Tim Blake Nelson may best be known for his lead performances in the Coen brothers’ “O Brother, Where Art Thou?” and “The Ballad of Buster Scruggs.” He’s also a writer and Greek scholar who knows precisely where any play about Socrates ought to begin — with the Symposium, arguably the most accessible, i.e., lurid, thing Plato ever wrote.
“Socrates” received its world premiere Tuesday at the Public Theater, and Nelson doesn’t mess around. After a brief intro where a precocious young man (Niall Cunningham) questions the old Plato (Teagle F. Bougere) about the forced suicide of Socrates (Michael Stuhlbarg), Nelson’s play flashes back to a rip-roaring bacchanal where the very buff Alcibiades (Austin Smith) accuses the flabby, great thinker Socrates of trying to seduce him, much to the drunken delight of everyone, including Socrates himself — who, of course, denies it.
The scene is wonderfully bawdy fun under Doug Hughes’ rousing direction, and before we get to the long slog of the Dialogues, Scott Pask’s austere monochromatic set, which is part forum and part bath house, opens upstage to give us an orgy (appropriately garish lighting by Tyler Micoleau) that depicts the desecration of the Eleusinian Mysteries. The scene would have been the envy of Cecil B. DeMille.
In other words, Nelson, Hughes, Pask, Micoleau and even costume designer Catherine Zuber (her period togas expose those actors’ biceps that deserve to be exposed and cover those actors’ bodies that should be covered) are all masters of the theater who know how to grab out attention — even for those who never read Plato.
“Socrates” eventually settles into the expected series of debates (what is color? virtue? shape? rhetoric? a table?), and it is here that Stuhlbarg shows us his original theater chops before he became Hollywood’s favorite character actor (“The Post,” “Call Me by Your Name,” and “The Shape of Water” in 2017 alone).
Sometime before the debate on what is a table, it becomes clear why Plato left the playwriting to Aristophanes (Tom Nelis), whose efforts in that area don’t get a good review in “Socrates.”
While Stuhlbarg is dogged and persnickety to the point of enragement in these debates, that deliberate frustration delivers a significant dramatic payoff in the riveting second act. Nelson’s adaptation of the Republic is a step-by-step indictment of democracy, or, at the very least, the pitfalls of democracy.

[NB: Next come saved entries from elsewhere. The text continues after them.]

N 9.635 7.287 15.957
Al 5.254 2.58 16.635
Al 0.287 2.602 16.658
N 2.171 2.591 16.659
N 7.155 2.569 16.668
Al 2.773 4.348 16.988
N 4.668 4.344 16.979
Al 7.724 4.339 16.972
N 9.629 4.349 16.981
Al 0.279 7.864 17.66
N 2.174 7.866 17.664
Al 5.251 7.862 17.661
N 7.148 7.863 17.675
Al 2.767 9.624 18.006
N 4.662 9.623 17.999
Al 7.732 9.62 18.011
N 9.634 9.624 17.986
Al 0.274 4.931 18.679
N 2.173 4.931 18.678
Al 5.252 4.929 18.675
N 7.148 4.927 18.677
Al 2.763 6.69 19.018
N 4.66 6.688 19.016
Al 7.733 6.685 19.019
N 9.633 6.691 19.013
Al 0.275 10.207 19.691
N 2.172 10.208 19.696
Al 5.249 10.207 19.693
N 7.147 10.206 19.704
Al 2.762 3.756 20.032
N 4.659 3.756 20.03
Al 7.732 3.755 20.031
N 9.631 3.755 20.029
Al 0.274 7.274 20.709
N 2.171 7.275 20.71
Al 5.247 7.274 20.709
N 7.145 7.273 20.713
Al 2.76 9.034 21.05
N 4.657 9.034 21.049
N 9.63 9.034 21.046
Al 7.732 9.032 21.053
Al 0.272 4.34 21.724
N 2.17 4.341 21.724
Al 5.245 4.341 21.724
N 7.143 4.341 21.724
Al 2.758 6.101 22.064
N 4.656 6.1 22.063
Al 7.731 6.099 22.065
N 9.629 6.1 22.062
Al 0.27 9.619 22.743
N 2.169 9.62 22.743
Al 5.243 9.619 22.744
N 7.142 9.619 22.746
Al 2.758 3.169 23.076
N 4.655 3.169 23.078
Al 7.731 3.168 23.076
N 9.627 3.169 23.078
Al 0.27 6.686 23.756
N 2.168 6.684 23.757
Al 5.243 6.687 23.756
N 7.141 6.684 23.758
Al 2.757 8.442 24.093
N 4.654 8.445 24.098
Al 7.73 8.442 24.094
N 9.627 8.444 24.097
Al 0.27 3.752 24.776
N 2.162 3.757 24.77
Al 5.243 3.753 24.776
N 7.135 3.757 24.77
Al 2.758 5.511 25.115
N 4.648 5.509 25.11
Al 7.731 5.51 25.115
N 9.621 5.509 25.11
Al 0.272 9.038 25.797
N 2.158 9.031 25.788
Al 5.244 9.038 25.797
N 7.131 9.031 25.788
Al 2.741 10.781 26.094
N 4.661 10.784 26.102
Al 7.714 10.78 26.094
N 9.634 10.784 26.103
Al 0.256 6.128 26.782
N 2.171 6.114 26.785
Al 5.228 6.128 26.782
N 7.144 6.114 26.785
Al 2.741 7.846 27.119
Al 7.714 7.846 27.119
N 4.655 7.859 27.125
N 9.629 7.859 27.126

The defect with the wall at one place (Al107CN107Si), relaxed in r2SCAN+rVV10:
216
Lattice="9.9454 0 0 0 8.2116 0 -0.0002 2.931 27.5021" pbc="T T T"
N 2.64 0.237 0.373
Al 4.555 0.249 0.378
N 7.613 0.237 0.372
Al 9.528 0.249 0.379
N 0.153 1.982 0.714
Al 2.068 1.968 0.716
N 5.125 1.982 0.713
Al 7.041 1.968 0.715
N 2.635 5.523 1.395
Al 4.555 5.527 1.403
N 7.608 5.523 1.394
Al 9.528 5.526 1.404
N 0.165 7.276 1.711
Al 2.052 7.27 1.701
N 5.138 7.276 1.71
Al 7.025 7.269 1.7
N 2.648 2.587 2.389
Al 4.539 2.585 2.382
N 7.621 2.586 2.387
Al 9.511 2.585 2.384
N 0.162 4.339 2.73
Al 2.054 4.343 2.721
N 5.135 4.339 2.726
Al 7.026 4.343 2.719
N 2.642 7.863 3.4
Al 4.539 7.865 3.404
N 7.615 7.862 3.399
Al 9.512 7.865 3.406
N 0.156 1.412 3.744
Al 2.054 1.41 3.743
N 5.129 1.412 3.74
Al 7.027 1.408 3.74
N 2.641 4.928 4.42
Al 4.538 4.928 4.419
N 7.616 4.927 4.415
Al 9.512 4.927 4.425
N 0.155 6.689 4.758
Al 2.054 6.689 4.755
N 5.128 6.688 4.754
Al 7.027 6.687 4.752
N 2.64 1.997 5.436
Al 4.539 1.996 5.433
N 7.614 1.995 5.431
Al 9.511 1.996 5.437
N 0.155 3.755 5.782
Al 2.052 3.756 5.774
N 5.127 3.755 5.769
Al 7.025 3.755 5.766
Al 4.539 7.274 6.45
N 7.612 7.272 6.447
N 2.64 7.276 6.45
Al 9.51 7.275 6.452
N 0.154 0.824 6.795
Al 2.052 0.824 6.791
N 5.125 0.822 6.787
Al 7.023 0.82 6.783
N 2.636 4.344 7.468
Al 4.536 4.342 7.462
N 7.615 4.341 7.453
Al 9.51 4.342 7.476
N 0.153 6.106 7.811
Al 2.051 6.105 7.805
N 5.125 6.099 7.803
Al 7.025 6.096 7.803
N 2.638 1.412 8.486
Al 4.538 1.409 8.484
N 7.609 1.407 8.473
Al 9.505 1.411 8.489
N 0.153 3.168 8.844
Al 2.049 3.171 8.82
N 5.12 3.172 8.811
Al 7.018 3.17 8.802
N 2.64 6.69 9.498
Al 4.542 6.685 9.499
N 7.611 6.679 9.495
Al 9.504 6.699 9.5
Al 2.051 8.448 9.836
N 5.12 8.442 9.833
Al 7.017 8.436 9.822
N 0.154 8.465 9.857
N 2.631 3.765 10.516
Al 4.532 3.756 10.513
N 7.615 3.761 10.475
Al 9.49 3.768 10.529
N 0.16 5.515 10.848
Al 2.048 5.52 10.851
N 5.133 5.512 10.859
Al 7.029 5.508 10.874
N 2.637 9.038 11.536
Al 4.534 9.036 11.536
N 7.618 9.024 11.495
Al 9.488 9.043 11.556
Al 2.092 2.578 11.846
N 5.061 2.569 11.823
Al 7.019 2.571 11.814
N 0.14 2.611 11.939
N 2.622 6.118 12.524
Al 4.546 6.125 12.534
N 7.652 6.149 12.531
Al 9.541 6.135 12.512
N 0.157 7.866 12.872
Al 2.072 7.851 12.863
N 5.129 7.859 12.869
Al 7.05 7.871 12.862
Si 0.237 3.189 13.619
Al 5.278 3.189 13.62
C 7.195 3.169 13.583
N 2.047 3.183 13.651
N 9.71 4.852 13.932
Al 2.716 4.919 13.97
N 4.604 4.908 13.965
Al 7.71 4.905 13.951
Al 0.266 8.463 14.64
N 2.174 8.456 14.641
Al 5.238 8.474 14.647
N 7.165 8.448 14.653
Al 7.727 2.004 14.933
N 9.685 2.057 14.894
Al 2.746 1.988 14.963
N 4.61 2.001 14.951
Al 0.283 5.521 15.639
N 2.161 5.528 15.647
Al 5.253 5.516 15.613
N 7.15 5.539 15.638
Al 2.77 7.281 15.969
N 4.657 7.274 15.969
Al 7.728 7.281 15.975
N 9.627 7.28 15.959
Al 5.254 2.585 16.635
Al 0.286 2.607 16.656
N 2.17 2.593 16.655
N 7.155 2.571 16.663
Al 2.772 4.348 16.992
N 4.666 4.346 16.983
Al 7.722 4.339 16.976
N 9.626 4.352 16.98
Al 0.279 7.861 17.662
N 2.173 7.864 17.663
Al 5.25 7.861 17.664
N 7.146 7.861 17.674
Al 2.765 9.624 18.002
N 4.66 9.623 17.997
Al 7.729 9.619 18.006
N 9.633 9.624 17.981
Al 0.272 4.932 18.678
N 2.171 4.931 18.679
Al 5.25 4.929 18.676
N 7.147 4.928 18.678
Al 2.761 6.69 19.018
N 4.658 6.688 19.017
Al 7.731 6.686 19.019
N 9.631 6.691 19.014
Al 0.273 10.207 19.689
N 2.17 10.208 19.694
Al 5.247 10.207 19.692
N 7.146 10.205 19.701
Al 2.76 3.756 20.032
N 4.657 3.755 20.03
Al 7.731 3.754 20.031
N 9.63 3.754 20.028
Al 0.273 7.274 20.71
N 2.17 7.275 20.711
Al 5.245 7.274 20.71
N 7.143 7.273 20.713
Al 2.759 9.034 21.049
N 4.656 9.034 21.048
N 9.629 9.034 21.044
Al 7.73 9.032 21.051
Al 0.271 4.34 21.724
N 2.169 4.341 21.724
Al 5.244 4.34 21.724
N 7.142 4.34 21.724
Al 2.757 6.1 22.064
N 4.655 6.1 22.064
Al 7.73 6.099 22.065
N 9.628 6.1 22.062
Al 0.269 9.62 22.742
N 2.168 9.62 22.743
Al 5.242 9.62 22.744
N 7.141 9.619 22.745
Al 2.757 3.169 23.076
N 4.654 3.169 23.079
Al 7.73 3.168 23.076
N 9.626 3.169 23.078
Al 0.269 6.686 23.756
N 2.167 6.684 23.757
Al 5.242 6.686 23.756
N 7.14 6.683 23.758
Al 2.757 8.442 24.093
N 4.653 8.445 24.098
Al 7.729 8.442 24.094
N 9.626 8.444 24.097
Al 0.27 3.752 24.776
N 2.161 3.757 24.77
Al 5.242 3.753 24.777
N 7.134 3.757 24.77
Al 2.757 5.511 25.115
N 4.648 5.509 25.11
Al 7.73 5.51 25.115
N 9.621 5.509 25.11
Al 0.271 9.038 25.797
N 2.158 9.031 25.788
Al 5.244 9.038 25.797
N 7.131 9.031 25.788
Al 2.74 10.781 26.094
N 4.661 10.784 26.103
Al 7.713 10.78 26.094
N 9.634 10.784 26.103
Al 0.255 6.128 26.782
N 2.171 6.114 26.785
Al 5.228 6.128 26.782
N 7.143 6.114 26.785
Al 2.74 7.846 27.119
Al 7.714 7.846 27.119
N 4.655 7.859 27.125
N 9.629 7.859 27.125

The defect with the wall at one place (Al107CN107Si), relaxed in r2SCAN+rVV10:
216
Lattice="9.9454 0 0 0 8.2116 0 -0.0002 2.931 27.5021" pbc="T T T"
N 2.643 0.237 0.375
Al 4.558 0.25 0.38
N 7.617 0.237 0.374
Al 9.531 0.25 0.381
N 0.156 1.982 0.715
Al 2.072 1.968 0.717
N 5.129 1.982 0.714
Al 7.045 1.968 0.716
N 2.638 5.523 1.397
Al 4.559 5.527 1.405
N 7.612 5.524 1.396
Al 9.532 5.526 1.406
N 0.169 7.277 1.713
Al 2.056 7.27 1.703
N 5.142 7.277 1.711
Al 7.029 7.27 1.702
N 2.652 2.587 2.39
Al 4.543 2.585 2.384
N 7.625 2.587 2.388
Al 9.516 2.585 2.386
N 0.166 4.339 2.732
Al 2.058 4.343 2.724
N 5.139 4.339 2.729
Al 7.031 4.343 2.721
N 2.647 7.863 3.402
Al 4.544 7.865 3.406
N 7.62 7.863 3.401
Al 9.516 7.865 3.409
N 0.161 1.412 3.745
Al 2.059 1.41 3.744
N 5.133 1.412 3.741
Al 7.032 1.409 3.741
N 2.646 4.927 4.422
Al 4.543 4.928 4.422
N 7.62 4.927 4.417
Al 9.517 4.927 4.427
N 0.16 6.688 4.76
Al 2.059 6.689 4.757
N 5.133 6.688 4.756
Al 7.032 6.688 4.754
N 2.646 1.997 5.437
Al 4.544 1.996 5.435
N 7.619 1.996 5.433
Al 9.517 1.996 5.439
N 0.16 3.755 5.784
Al 2.058 3.756 5.777
N 5.132 3.756 5.773
Al 7.031 3.756 5.769
N 7.618 7.273 6.449
N 2.645 7.274 6.453
Al 4.544 7.274 6.451
Al 9.516 7.274 6.455
N 0.159 0.823 6.796
Al 2.057 0.823 6.791
N 5.131 0.822 6.787
Al 7.029 0.821 6.784
N 2.642 4.342 7.472
Al 4.541 4.343 7.466
N 7.62 4.343 7.457
Al 9.516 4.342 7.48
N 0.159 6.105 7.816
Al 2.057 6.103 7.809
N 5.131 6.101 7.806
Al 7.03 6.099 7.804
N 2.645 1.409 8.484
Al 4.543 1.409 8.481
N 7.616 1.409 8.474
Al 9.512 1.41 8.49
N 0.16 3.165 8.846
Al 2.057 3.167 8.828
N 5.127 3.17 8.816
Al 7.027 3.17 8.807
N 2.643 6.69 9.504
Al 4.545 6.688 9.502
N 7.618 6.686 9.495
Al 9.514 6.695 9.51
N 5.128 8.448 9.834
Al 7.027 8.444 9.825
Al 2.057 8.452 9.838
N 0.16 8.463 9.857
N 2.635 3.752 10.522
Al 4.539 3.759 10.511
N 7.621 3.76 10.48
Al 9.506 3.762 10.532
N 0.158 5.513 10.863
Al 2.054 5.512 10.853
N 5.13 5.516 10.859
Al 7.031 5.512 10.856
N 2.643 9.04 11.531
Al 4.54 9.038 11.531
N 7.627 9.036 11.502
Al 9.507 9.03 11.559
N 5.124 2.577 11.845
Al 7.019 2.586 11.842
Al 2.083 2.586 11.903
N 0.164 2.606 11.977
N 2.65 6.099 12.547
N 7.63 6.138 12.543
Al 4.542 6.118 12.557
Al 9.506 6.092 12.556
Al 7.048 7.878 12.85
N 0.159 7.836 12.871
Al 2.081 7.847 12.855
N 5.124 7.867 12.864
N 2.697 3.18 13.548
Al 4.621 3.198 13.546
C 7.649 3.208 13.526
Si 9.446 3.202 13.545
N 0.173 4.823 13.863
Al 2.115 4.892 13.878
N 5.108 4.959 13.898
Al 7.03 4.956 13.88
N 7.157 8.439 14.646
Al 0.274 8.474 14.629
N 2.183 8.456 14.631
Al 5.243 8.461 14.647
N 9.688 2.04 14.909
Al 2.773 1.972 14.975
N 4.683 1.981 14.986
Al 7.693 1.975 14.98
N 2.17 5.527 15.646
Al 0.259 5.518 15.654
Al 5.231 5.539 15.675
N 7.142 5.547 15.676
Al 2.763 7.274 15.959
N 4.645 7.285 15.98
Al 7.736 7.275 15.972
N 9.63 7.281 15.952
Al 0.291 2.602 16.632
N 2.176 2.591 16.646
Al 5.258 2.588 16.654
N 7.149 2.581 16.674
Al 2.765 4.348 16.979
N 4.653 4.342 16.992
Al 7.729 4.345 16.975
N 9.625 4.344 16.98
Al 0.279 7.864 17.659
N 2.172 7.864 17.659
Al 5.25 7.87 17.671
N 7.148 7.869 17.671
Al 2.763 9.623 18.002
N 4.659 9.626 18.009
Al 7.736 9.622 18.013
N 9.637 9.628 17.979
Al 0.273 4.931 18.678
N 2.17 4.93 18.675
Al 5.25 4.93 18.685
N 7.146 4.928 18.681
Al 2.76 6.69 19.014
N 4.659 6.69 19.019
Al 7.731 6.688 19.017
N 9.631 6.691 19.01
Al 0.274 10.208 19.686
N 2.171 10.209 19.693
Al 5.248 10.209 19.7
N 7.147 10.208 19.704
Al 2.76 3.757 20.03
N 4.657 3.757 20.035
Al 7.732 3.757 20.034
N 9.631 3.756 20.028
Al 0.273 7.275 20.707
N 2.171 7.275 20.708
Al 5.246 7.276 20.713
N 7.144 7.275 20.713
Al 2.759 9.035 21.049
N 9.631 9.036 21.044
N 4.657 9.035 21.053
Al 7.732 9.033 21.053
Al 0.272 4.341 21.724
N 2.17 4.342 21.724
Al 5.245 4.342 21.729
N 7.143 4.342 21.727
Al 2.758 6.101 22.064
N 4.656 6.101 22.066
Al 7.731 6.101 22.066
N 9.629 6.101 22.062
Al 0.271 9.62 22.742
N 2.17 9.62 22.743
Al 5.243 9.62 22.747
N 7.143 9.62 22.747
Al 2.759 3.17 23.077
N 4.656 3.17 23.081
Al 7.732 3.169 23.078
N 9.629 3.17 23.079
Al 0.271 6.687 23.756
N 2.169 6.685 23.757
Al 5.244 6.688 23.758
N 7.142 6.685 23.759
Al 2.759 8.443 24.094
N 4.655 8.445 24.1
Al 7.732 8.443 24.096
N 9.629 8.446 24.097
Al 0.272 3.753 24.777
N 2.164 3.758 24.771
Al 5.245 3.753 24.779
N 7.136 3.758 24.772
Al 2.759 5.511 25.116
N 4.65 5.51 25.112
Al 7.732 5.511 25.116
N 9.623 5.51 25.11
Al 0.274 9.038 25.798
N 2.161 9.032 25.789
Al 5.246 9.039 25.799
N 7.133 9.032 25.79
Al 2.743 10.782 26.096
N 4.663 10.785 26.105
Al 7.716 10.781 26.096
N 9.636 10.785 26.104
Al 0.258 6.128 26.784
N 2.174 6.114 26.786
Al 5.231 6.128 26.784
N 7.146 6.115 26.786
Al 2.744 7.847 27.121
Al 7.717 7.847 27.121
N 4.658 7.859 27.127
N 9.632 7.859 27.127

The defect with the wall at one place (Al107CN107Si), relaxed in r2SCAN+rVV10:
216
Lattice="9.9454 0 0 0 8.2116 0 -0.0002 2.931 27.5021" pbc="T T T"
N 2.643 0.238 0.374
Al 4.558 0.25 0.38
N 7.616 0.238 0.374
Al 9.531 0.25 0.38
N 0.156 1.982 0.715
Al 2.071 1.969 0.717
N 5.129 1.982 0.715
Al 7.044 1.968 0.717
N 2.639 5.524 1.397
Al 4.559 5.527 1.405
N 7.613 5.524 1.397
Al 9.533 5.527 1.406
N 0.17 7.277 1.712
Al 2.057 7.27 1.703
N 5.143 7.277 1.711
Al 7.03 7.27 1.702
N 2.654 2.587 2.39
Al 4.544 2.586 2.385
N 7.627 2.587 2.389
Al 9.517 2.586 2.386
N 0.168 4.339 2.732
Al 2.06 4.344 2.724
N 5.141 4.339 2.729
Al 7.033 4.344 2.722
N 2.649 7.864 3.402
Al 4.546 7.866 3.406
N 7.622 7.864 3.401
Al 9.519 7.866 3.408
N 0.164 1.413 3.745
Al 2.062 1.411 3.745
N 5.136 1.413 3.742
Al 7.034 1.41 3.743
N 2.65 4.928 4.422
Al 4.547 4.929 4.423
N 7.624 4.928 4.418
Al 9.52 4.928 4.427
N 0.164 6.689 4.759
Al 2.063 6.69 4.757
N 5.137 6.689 4.756
Al 7.036 6.689 4.755
N 2.651 1.998 5.437
Al 4.549 1.997 5.436
N 7.624 1.997 5.434
Al 9.521 1.997 5.439
N 0.165 3.756 5.784
Al 2.063 3.757 5.777
N 5.137 3.756 5.774
Al 7.036 3.756 5.772
N 7.624 7.275 6.449
N 2.651 7.276 6.451
Al 4.549 7.276 6.451
Al 9.521 7.276 6.454
N 0.165 0.825 6.796
Al 2.063 0.824 6.792
N 5.137 0.824 6.789
Al 7.035 0.823 6.787
N 2.65 4.344 7.471
Al 4.548 4.344 7.467
N 7.626 4.343 7.461
Al 9.523 4.343 7.479
N 0.166 6.106 7.813
Al 2.063 6.105 7.807
N 5.138 6.103 7.804
Al 7.037 6.101 7.804
N 2.652 1.412 8.485
Al 4.551 1.411 8.483
N 7.624 1.41 8.477
Al 9.52 1.412 8.489
N 0.168 3.168 8.845
Al 2.066 3.17 8.827
N 5.136 3.172 8.819
Al 7.035 3.171 8.814
N 2.652 6.692 9.5
Al 4.552 6.689 9.499
N 7.626 6.688 9.495
Al 9.521 6.696 9.506
N 5.137 8.448 9.835
Al 7.036 8.446 9.832
Al 2.066 8.452 9.841
N 0.169 8.462 9.854
N 2.65 3.759 10.521
Al 4.555 3.759 10.516
N 7.628 3.762 10.492
Al 9.515 3.765 10.533
N 0.167 5.519 10.859
Al 2.064 5.52 10.851
N 5.141 5.521 10.855
Al 7.04 5.518 10.858
N 2.649 9.036 11.535
Al 4.553 9.04 11.528
N 7.63 9.029 11.511
Al 9.515 9.034 11.549
Al 2.097 2.587 11.884
N 5.134 2.582 11.858
Al 7.041 2.586 11.862
N 0.178 2.611 11.962
N 2.657 6.11 12.543
N 7.632 6.138 12.546
Al 4.554 6.112 12.552
Al 9.513 6.088 12.55
N 0.172 7.844 12.894
Al 2.063 7.86 12.891
N 5.142 7.87 12.887
Al 7.036 7.884 12.892
N 2.706 3.171 13.561
Al 4.595 3.179 13.571
C 7.711 3.179 13.57
Si 9.493 3.179 13.569
N 0.186 4.827 13.85
Al 2.126 4.907 13.867
N 5.114 4.944 13.887
Al 7.048 4.94 13.877
Al 9.522 8.492 14.545
N 2.638 8.464 14.561
Al 4.56 8.477 14.563
N 7.618 8.457 14.577
N 0.186 2.059 14.816
Al 2.12 1.998 14.883
N 5.116 1.992 14.919
Al 7.044 1.987 14.909
Al 0.26 5.519 15.644
N 2.166 5.517 15.641
Al 5.231 5.538 15.663
N 7.135 5.541 15.671
Al 2.74 7.25 15.993
N 4.649 7.266 15.998
Al 7.72 7.254 16.002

In film and TV, Stuhlbarg can sometimes slip into the sentimental by turning a character into a huggable mench. His Socrates, on the other hand, epitomizes prickly. Anyone who gets too close will learn the hard way and be bloodied with wisdom. Never is his iron will more exposed and ready to cut all human ties than in the climactic confrontation with his wife, Xanthippe (the powerful Miriam A. Hyman).
Nelson wrenches open that line between the public and the private to create a chasm of misunderstanding, and uses humor for his first incisive cut. When Socrates complains of Xanthippe’s “berating that goes on under my roof on a daily basis,” she replies, “A daily basis? You’re home every day?” Later, her furious and rightful concern for their family reduces Socrates’s maddeningly studied reason to egotistic rhetoric. Her arguments are seemingly unassailable: Socrates had a father; his own sons will not. Socrates has rights in Athens; being a woman, she has none.
Because we’re only human and Socrates is something greater, it’s almost impossible not to take Xanthippe’s side in this debate. Then Nelson gives us the planet’s most famous suicide. It’s an extended moment in the theater, brilliantly acted in a way that places it outside time and yet opens a window to the very distant past. We witness a death that changed everything. You will want to be there.